Secondly you have completely failed to comprehend the competitive airline landscape. Customers are increasingly refusing to pay a premium for international flights. Some may pay a premium to get better service/facilities but they wont pay a premium to fly an airline to ensure its pilots are amongst the highest paid in the world. Customers want to see value for money. Its not their only driver but it is their most important driver. It may be hard for you to face up to the reality that it is not Alan Joyce that is killing Qantas International – it is the customers who are voting with their feet. Customers are increasingly choosing to fly other airlines because they are cheaper and offer equivalent service levels and equivalent safety levels.
Thirdly your arguments on safety are bordering on racism. Australia does not have a mortgage on good and experienced pilots and it does not have a mortgage on good engineering practices. Your articles are based on a sweeping assumption that everything done by Australians is done better than it can be done by foreigners and that simply is not true.

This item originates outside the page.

Calculated properties

The reaction Si (second layer) + Ge (top layer) → Si (top layer) + Ge (second layer) (direct exchange between the top two layers; the two bonded atoms swap places directly, with no adatom or vacancy to help) on hydrogen-passivated germanium (001) surface with 2×1 periodicity (2.56 nm² cell) was studied in HSE06-D3(BJ)//r²SCAN+rVV10 with a ωB97M-V cluster correction (remark: not checked against measurements), where its activation barrier equals 3.26 eV and its reverse barrier equals 3.41 eV. Within CCSD(T)//PBE0-D3(BJ), the gas-phase reaction SeHEt → SeH2 + C2H4 (remark: not checked against measurements) is found to have an activation enthalpy at 298 K (one step) of 251.0 kJ/mol. a rutile TiO$_{2}$ supercell (12 formula units) containing 1 oxygen vacancy and 2 B substituting for Ti (lowest arrangement found, stress-free, space group P1, the ideal rutile cell's axes a ≤ b, single domain at 0 K and fixed strain) was studied in r²SCAN+rVV10 with PBEsol's Born charges and ε∞ (remark: this method missed its lab check; the rutile cell is partly reconstructed; the rutile cell can't hold a distortion that may lower it; the cell is polar, so this may be a frozen ferroelectric's response; undoped rutile TiO2 comes out much too soft), where its permittivity between fields of ±1 MV/cm (along c) equals 75.1, its polarization induced by 1 MV/cm (along c, in the stiffer sense) equals 6.55 μC/cm², its energy density stored at 1 MV/cm (along c, in the stiffer sense) equals 3.24 J/cm³, its polarization induced by 1 MV/cm (along c, in the softer sense) equals 6.57 μC/cm² and its energy density stored at 1 MV/cm (along c, in the softer sense) equals 3.26 J/cm³. an ethylbenzene adlayer on Mo(110) (1.12 nm² cell, PhEt: ethylbenzene) was studied in rev-vdW-DF2 (remark: not checked against measurements; a forced packing, past saturation), where its mean adsorption energy per adsorbate (negative if bound) (3.6 per nm²) equals -1.09 eV. Within HISS, H_i point defect near the interface of a-ZrO$_{2}$ on a-Al$_{2}$O$_{3}$ (2.8 Å into the amorphous ZrO2 from interface 1, bonded to 1 O at charge +1, bonded to 2 Zr at charge -1, Fermi level at the VBM of amorphous ZrO2, against H2 molecules) (remark: one site in one model; the H stays a proton, with its electrons on the stack's own atoms; not checked against measurements) is found to have a formation energy (charge 0) of 1.23 eV. Within HSE06, an O vacancy in amorphous Ga2O3 (180-atom sample no. 4, Fermi level at the conduction band minimum, against ½O2) (remark: a learned potential made the glass; not checked against measurements; corrected for the glass's own relaxation) is found to have a formation energy at the most stable site (charge +2) of 3.67 eV. The reaction Me* + H* → CH4 (ligand's removal by adsorbed hydrogen; following CH4 → Me* + H*) on unpassivated Ir(111) surface (1.02 nm² cell) was studied in rev-vdW-DF2//r²SCAN+rVV10 (remark: not checked against measurements), where its reaction energy (to the separated products) equals 0.10 eV, its reaction energy (to the adsorbed products, before desorption) equals -0.02 eV and its desorption energy of the gaseous product equals 0.13 eV. Within r²SCAN molecular dynamics, one impact of a neutral 35 eV Ar atom on fluorinated ($\bar{1}$11) facet of m-HfO$_{2}$ carrying 18.3 F per nm² (incident along the normal, on a line that passes 1.14 Å from F 1.0 Å above the top and 1.30 Å from Hf 0.5 Å below the top, slab at 0 K, depths below the host's highest atom, negative above it) (remark: one trajectory, not a mean) is found to have a gain in potential energy (at 188.7 fs) of 13.28 eV and a gain in potential energy (at 272 fs) of 13.21 eV. Butyl(dimethylamino)dimethylsilane adsorbed on clean (110) facet of W (1.13 nm² cell) was studied in transition-state theory on rev-vdW-DF2//r²SCAN+rVV10 (remark: this method missed its lab check on desorption; crowded by its periodic images), where its Arrhenius activation energy of molecular desorption (250 °C) equals 1.39 eV, its log10 of the rate constant of molecular desorption in s⁻¹ (150 °C) equals 3.7, its log10 of the rate constant of molecular desorption in s⁻¹ (250 °C) equals 6.9, its log10 of the rate constant of molecular desorption in s⁻¹ (350 °C) equals 9.1 and its log10 of the rate constant of molecular desorption in s⁻¹ (450 °C) equals 10.6. the gas-phase ion-pair formation e⁻ + P(OEt)3 → P(OEt)2⁺ + OEt⁻ + e⁻ was studied in ωB97M-V//ωB97X-D3(BJ) (remark: not checked against measurements), where its thermochemical threshold energy at 0 K equals 8.52 eV. Mg on Si's site in 4H-SiC in P63mc (4H polytype, charge +1, spin 3/2, on the quasi-cubic site of Si, about C3v symmetry, nucleus: Si with 4 C at 1.88 to 1.89 Å, 2.93 Å from the atom with the most spin) was studied in r²SCAN on HSE06 geometries (remark: the isotropic part lacks core polarization), where its isotropic ²⁹Si hyperfine coupling a equals -1.74 MHz and its axial ²⁹Si hyperfine coupling b (A∥ = a + 2b) equals -0.18 MHz. Within r²SCAN, Cl on O's site in amorphous InGaZnO4 of low density (5.53 g/cm³) (at an O site originally bonded to Ga at 1.86 Å, Zn at 1.94 Å, In at 2.32 Å, In at 2.40 Å, Fermi level at the conduction band minimum, against ½Cl2 and ½O2) (remark: a learned potential made the glass; not checked against measurements; one site in one model; in a larger cell the conduction band may take its electrons; the ion has left its site, so it's more like an interstitial near a neutral vacancy; includes a lasting rearrangement of the glass) is found to have a formation energy (charge -1) of 2.52 eV. CH4 adsorbed on fluorinated α-Al2O3(0001), with 15.3 bridging F per nm² (coverage 0.73 per nm², intact) was studied in r²SCAN+rVV10, where its shortest nonbonded distance from adsorbate C to surface F equals 3.17 Å and its largest change in C-H bond length on adsorption equals 0.001 Å. An O atom (in C6H21HfN3O4Ta; bonded to Ta and Hf) of the adsorbed product of the step Ta-O-H* + Hf(NMe2)4 → Ta-O-Hf(NMe2)3* + HNMe2 (earlier: TaCl5 binds at O-H and loses Cl as HCl, then H2O replaces the grafted group's Cl with OH, releasing HCl (four times)) on SiO$_{2}$(101) (α-cristobalite, single SiOH: 4.9 nm⁻²) (coverage 0.61 per nm²) was studied in r²SCAN ΔSCF on r²SCAN+rVV10 geometries (remark: its lab check passed, but had no case like this; the product may have lower forms), where its core-level O 1s binding energy (from the vacuum level of the adsorbate-free surface, calibrated to one measured line) equals 536.33 eV, its core-level O 1s binding-energy shift (relative to the substrate's own line) equals -1.64 eV, its initial-state part of the O 1s shift (relative to the substrate's own line) equals -0.46 eV and its final-state (screening) part of the O 1s shift (relative to the substrate's own line) equals -1.18 eV. Within r²SCAN+rVV10, the reaction Ru(tmm)(CO)3 → Ru(tmm)(CO)2* + CO (Ru(tmm)(CO)3 = tricarbonyl(trimethylenemethane)ruthenium) at a full inhibitor layer of 3-hexyne (bound by hexyne + H* → C6H11*; 3.0 per nm²) on hydroxylated monoclinic ZrO2(-111), with 4.5 bridging OH per nm² (1.33 nm² cell) (remark: not checked against measurements; from a constrained structure, not a true saddle) is found to have a transition-state energy (relative to the separated reactants) of 3.84 eV, an activation barrier (from the adsorbed state) of 4.31 eV and a shift of the transition-state energy by the inhibitor (inhibited less uninhibited surface, each at its best site) of 3.14 eV. One CO molecule in OSG network (SiCOH) of composition Si$_{27}$C$_{18}$O$_{45}$H$_{54}$ with 1.5 silicon atoms per CH3 group (at one cell's lowest site, centred 2.51 Å from the nearest atom of the undisturbed glass, closest contact O to H 2.55 Å) was studied in rev-vdW-DF2 on r²SCAN+rVV10 geometries (remark: not checked against measurements; the glass is a bond-switching model), where its solution energy (from the free gas, negative if bound) equals -0.16 eV.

It is about time the Pilots wake up and smell the roses. By taking this industrial action they are shooting themselves in the foot and increasing the probability that Qantas will move down the off-shoring path. The pilots are not giving Qantas much choice but to move down the off-shoring path. If the pilots were truly interested in the future of Qantas they would be looking at ways to make themselves more efficient and therefore more competitive with overseas pilots – a win-win scenario for Pilots and Qantas – and an appropriate path to take if you wanted to decrease the probability of Qantas off-shoring. But the Pilots are not interested in a win-win. This is all about their self interest and not about the airline.

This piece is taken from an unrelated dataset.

DFT results

With r2SCAN+rVV10, we obtain for Ag2GeTeS2 (Imm2) a theoretical min. direct gap (incl. SOC) of 0.39 eV. Calculations on K<sub>2</sub>ZnSnSe<sub>4</sub> (I-42m, tetragonal) with r2SCAN+rVV10 yield a theoretical min. direct gap (incl. SOC) of 2.22 eV. With r2SCAN+rVV10, we obtain for LiTl<sub>2</sub>AgSe<sub>2</sub> (Ibam, orthorhombic) a theoretical min. direct gap (incl. SOC) of 1.06 eV. With r2SCAN+rVV10, we obtain for Rb<sub>4</sub>HgS<sub>3</sub> (Cc, monoclinic) a theoretical min. direct gap (incl. SOC) of 2.23 eV. Calculations on MgHgI2 (R-3m) with r2SCAN+rVV10 yield a theoretical min. direct gap (incl. SOC) of 3.10 eV. Calculations on SrAuScTe<sub>3</sub> (Pnma, orthorhombic) with r2SCAN+rVV10 yield a theoretical min. direct gap (incl. SOC) of 0.43 eV. Calculations on NaCu<sub>3</sub>ZrTe<sub>4</sub> (P-43m, cubic) with r2SCAN+rVV10 yield a theoretical min. direct gap (incl. SOC) of 2.04 eV. Calculations on BiBr<sub>2</sub>Cl (C2/m, monoclinic) with r2SCAN+rVV10 yield a theoretical min. direct gap (incl. SOC) of 2.35 eV. With r²SCAN, we obtain for Na<sub>2</sub>PbP<sub>2</sub>O<sub>7</sub> (P-1, triclinic) a theoretical min. direct gap (incl. SOC) of 4.49 eV. With r²SCAN, we obtain for W<sub>2</sub>Fe<sub>3</sub>Ga<sub>2</sub> (R3m, rhombohedral) a theoretical min. direct gap (incl. SOC) of 0.54 eV. Calculations on Rb<sub>2</sub>Te<sub>5</sub> (C2/m, monoclinic) with r2SCAN+rVV10 yield a theoretical min. direct gap (incl. SOC) of 0.67 eV. With r²SCAN, we obtain for Ba<sub>3</sub>CaRe<sub>2</sub>N<sub>6</sub> (P-3m1, trigonal) a theoretical min. direct gap (incl. SOC) of 1.75 eV. Calculations on Cs<sub>2</sub>Th(SH)<sub>2</sub>S<sub>2</sub> (P-1, triclinic) with r2SCAN+rVV10 yield a theoretical min. direct gap (incl. SOC) of 3.13 eV. Calculations on BaAcON (Pca2<sub>1</sub>, orthorhombic) with r2SCAN+rVV10 yield a theoretical min. direct gap (incl. SOC) of 0.52 eV. Calculations on Cs2CeUSe6 (Fm-3m) with r2SCAN+rVV10 yield a theoretical min. direct gap (incl. SOC) of 0.11 eV. Calculations on CsRb<sub>3</sub>Ag<sub>2</sub>Bi<sub>2</sub> (Pm, monoclinic) with r2SCAN+rVV10 yield a theoretical min. direct gap (incl. SOC) of 1.06 eV. Calculations on Hg<sub>3</sub>Sb<sub>2</sub>Br<sub>2</sub> (P-1, triclinic) with r2SCAN+rVV10 yield a theoretical min. direct gap (incl. SOC) of 1.00 eV. With r2SCAN+rVV10, we obtain for SnS<sub>2</sub> (I-42d, tetragonal) a theoretical min. direct gap (incl. SOC) of 2.14 eV. Experiment gives SnS2 (CdI2 type (C6), P-3m1) a smallest direct gap of 2.88 eV (direct transition, optical absorption). Calculations on C<sub>15</sub>H<sub>11</sub>IO<sub>4</sub> (P-1, triclinic) with r2SCAN+rVV10 yield a theoretical min. direct gap (incl. SOC) of 2.86 eV. Calculations on Ag<sub>2</sub>MgHgCl<sub>6</sub> (R3, rhombohedral) with r²SCAN yield a theoretical min. direct gap (incl. SOC) of 1.66 eV. Calculations on CsNaPtP<sub>2</sub> (Cmcm, orthorhombic) with r2SCAN+rVV10 yield a theoretical min. direct gap (incl. SOC) of 0.70 eV. With r2SCAN+rVV10, we obtain for Al2Cl6OSn (P21/c) a theoretical min. direct gap (incl. SOC) of 4.28 eV. With r²SCAN, we obtain for Li<sub>3</sub>TaO<sub>4</sub> (Pmn2<sub>1</sub>, orthorhombic) a theoretical min. direct gap (incl. SOC) of 6.25 eV. As measured, Li3TaO4 (alloy, Fm-3m) has a smallest direct gap of 4.95 eV (diffuse reflectance). With r²SCAN, we obtain for Tl<sub>2</sub>Hg<sub>3</sub>F<sub>8</sub> (C2/m, monoclinic) a theoretical min. direct gap (incl. SOC) of 2.19 eV. Calculations on Rb<sub>3</sub>TlS<sub>3</sub> (C2/m, monoclinic) with r2SCAN+rVV10 yield a theoretical min. direct gap (incl. SOC) of 2.21 eV. With r²SCAN, we obtain for Ba<sub>3</sub>TeO<sub>4</sub>Cl<sub>2</sub> (Amm2, orthorhombic) a theoretical min. direct gap (incl. SOC) of 4.00 eV. Calculations on β-Na<sub>2</sub>UO<sub>4</sub> (Pbca, orthorhombic) with r²SCAN yield a theoretical min. direct gap (incl. SOC) of 1.91 eV. Calculations on K4MgW3O12 (P-1) with r²SCAN yield a theoretical min. direct gap (incl. SOC) of 5.39 eV. With r²SCAN, we obtain for BiZnO<sub>3</sub> (P-1, triclinic) a theoretical min. direct gap (incl. SOC) of 1.49 eV. Calculations on Sr<sub>2</sub>YInTe<sub>5</sub> (Cmc2<sub>1</sub>, orthorhombic) with r2SCAN+rVV10 yield a theoretical min. direct gap (incl. SOC) of 1.02 eV. Calculations on TlPb<sub>2</sub>Ta<sub>3</sub>O<sub>10</sub> (P4/mmm, tetragonal) with r²SCAN yield a theoretical min. direct gap (incl. SOC) of 3.16 eV. Calculations on Tl<sub>3</sub>Bi<sub>2</sub>SbSe<sub>6</sub> (C2/m, monoclinic) with r2SCAN+rVV10 yield a theoretical min. direct gap (incl. SOC) of 0.22 eV.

If Qantas does decide to go down the off-shoring path the pilots should take a bow for they have been a key contributor to that decision. For it is the pilots who are kicking the own goal!!!
Flying High,
You appear to have overlooked the reference to no dividends high in the story.
You also appear to have missed detailed reports I have written on the failures of this management to deliver a profitable and growing and relevant Qantas to its shareholders.
You may have missed the governance questions concerning the transfer of assets away from the full service brands to the low cost franchise to fit an agenda rather than preserve the value of the Qantas brand.
The notion of running down Qantas to make it better is an absurdity, and one that greatly assists it competitors.
I think there are some shareholders who will blindly go about accepting without question the destructive consequences of current management policies, and media coverage that does nothing more than repeat press releases. You need to consider carefully the possible reasons for a lousy share price and a lack of dividends, and quietly review the glorious history of Australian investments in Asia in general and China in particular, where business relationship are built over may decades, rather than based on vague assertions.
Incidentally the racist claims are ad hominem and offensive. No one is claiming, nor would I tolerate, an assertion that Australian pilots are racially superior to any others. What is being asserted is that Qantas has an investment in high training standards and experienced pilots that it now finds too costly to maintain, as it does with its engineering standards.
It wants to become an average carrier, not an excellent carrier, and it is prepared in my view to bank the savings from this based on risk analysis that says being average will save it billions of dollars but kill a few hundred customers every few decades.
The Jetstar incident at Melbourne in 2007 contains critically important lessons you appear unable or unwilling to comprehend, but if you are serious about share holder values, you will do everything you can to prevent this internal attack on the core values of the brand.